I flashed him a smirk that I made sure included some batted eyelashes. “Don’t worry. I’m a fast learner,” I replied.
I was over-attentive to his instructions and was conscientious to try to emulate exactly what he was doing. If I don’t convince him to change his attitude soon, I thought, this will be a waste of time for both of us.
My first attempt to get up on the board was a disaster. I tumbled off in the first two seconds in the most graceless way and came up coughing and sputtering with salt water pouring out my nose.
“Well, this is the sexiest sport I can think of,” I said sarcastically.
Mitch was laughing at me. “Surfing is very sexy. Do you need a breather?”
“Are you kidding?” I said. “I’m Canadian. I have more stamina than I know what to do with.” And I winked.

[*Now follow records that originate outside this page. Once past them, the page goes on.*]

Output of a DFT surrogate for possibly hypothetical materials (not first-principles results):

compound; functional; energy per unit interface area [J m-2]
AuGa2 on AlGaSb2(001); ML-DFT-r2SCAN; 0.5
TaPt3–AlGaAs2(001) interface; ML-DFT-r2SCAN; 0.8
Rh3Te2 on Ga2AsSb(001); ML-DFT-r2SCAN; 0.2
Ti3AlC2–Ga2AsP(001) interface; ML-DFT-r2SCAN; -0.9
YAg on AlGaN2(000-1); ML-DFT-r2SCAN; 0.1
Nb3Pt–InGaAs2(001) interface; ML-DFT-r2SCAN; 0.6
YPd3–Si(110) interface, with H segregation; ML-DFT-r2SCAN; 0.0
Ti2N on AlAs(110); ML-DFT-r2SCAN; 1.3
YB12–Ge(001) interface; ML-DFT-r2SCAN; 1.6
OsB2 on O-terminated diamond(111); ML-DFT-r2SCAN; -3.5
Pb–CdS(0001) interface; ML-DFT-r2SCAN; 0.2
W5Si3–diamond(110) interface; ML-DFT-r2SCAN; 3.9
NbCr2 on Si(111); ML-DFT-r2SCAN; 0.3
LaIr5–Si(110) interface; ML-DFT-r2SCAN; -1.8
TaIr–GaP(001) interface; ML-DFT-r2SCAN; 1.1
La4Rh3–Ge(110) interface; ML-DFT-r2SCAN; -0.7
PdCoO2–ZnTe(001) interface; ML-DFT-r2SCAN; -1.5
NbCrN–Si(110) interface, with Ge segregation; ML-DFT-r2SCAN; 0.5
ZrNi2Ga–Ga2AsP(001) interface; ML-DFT-r2SCAN; 0.4
Sn–AlGaN2(0001) interface; ML-DFT-r2SCAN; 1.2
Sn–α-Ga2O3(11-20) interface; ML-DFT-r2SCAN; 0.8
Au5Sn on F-terminated diamond(111); ML-DFT-r2SCAN; -5.1
Y3Si5–In2AsP(110) interface; ML-DFT-r2SCAN; -0.1
TaRu–H-terminated diamond(111) interface; ML-DFT-r2SCAN; 1.0
Pt7Cu–GaN(000-1) interface; ML-DFT-r2SCAN; 0.3
HfH2–Ga2AsSb(110) interface; ML-DFT-r2SCAN; 0.9
ScGe–GaN(0001) interface; ML-DFT-r2SCAN; 0.1
Pt–F-terminated diamond(001) interface; ML-DFT-r2SCAN; -2.4
Sc5Si3–Si(110) interface, with Sb segregation; ML-DFT-r2SCAN; 0.6
MgEr–diamond(001) interface; ML-DFT-r2SCAN; 2.4
ZrRh3–SiGe(001) interface; ML-DFT-r2SCAN; -0.7
Ti3Ga–GaAs(110) interface; ML-DFT-r2SCAN; 0.3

I caught a smile – that had impressed him.
“How much time do I have to get up on the board?” I asked.
“See that sand there? You have until you hit the shore.”
“Smartass,” I retorted.
I tumbled again. When I came back up, Mitch was smiling at me.
“So how old are you?” he asked.
Well, that was easy, I thought. A little self-deprecating humor, some sexual tension – he was like putty in my hands.
After I’d won him over, we chatted easily the rest of the lesson, like we were old friends. He told me about his plans to travel, his criminal record and his escapades with past resort guests.
I crinkled up my nose.
“What?” he asked.
“Nothing,” I started. “I’ve just kind of…given that up.”
“Given up what? Hot random sex with strangers?”
“Something like that.” We laughed.
“Okay, let’s head back.” And he took my board for me. (What did I say? Putty) “I’ll meet you in the showers.”
“For hot random sex?” I joked. He cracked up.
The showers were actually uni-sex, but since I kept my swimsuit on, I didn’t bother to close the door. Mitch came in about five minutes later. He strutted into my stall. “Well, you ready?” he asked.
I reached behind him, pulled the door shut and jumped him right there. Fuck it, I’m on vacation.
I’m kidding! There was no random sex, hot or otherwise, during my trip to South Africa. But I can’t say I didn’t think about it for a half a second. Fortunately, half a second was too much hesitation. Mitch walked out as quickly as he walked in and I finished showering alone.
I then returned my wet suit and left the resort with bragging rights: for two short hours, my hot Australian surf instructor was kind of into me.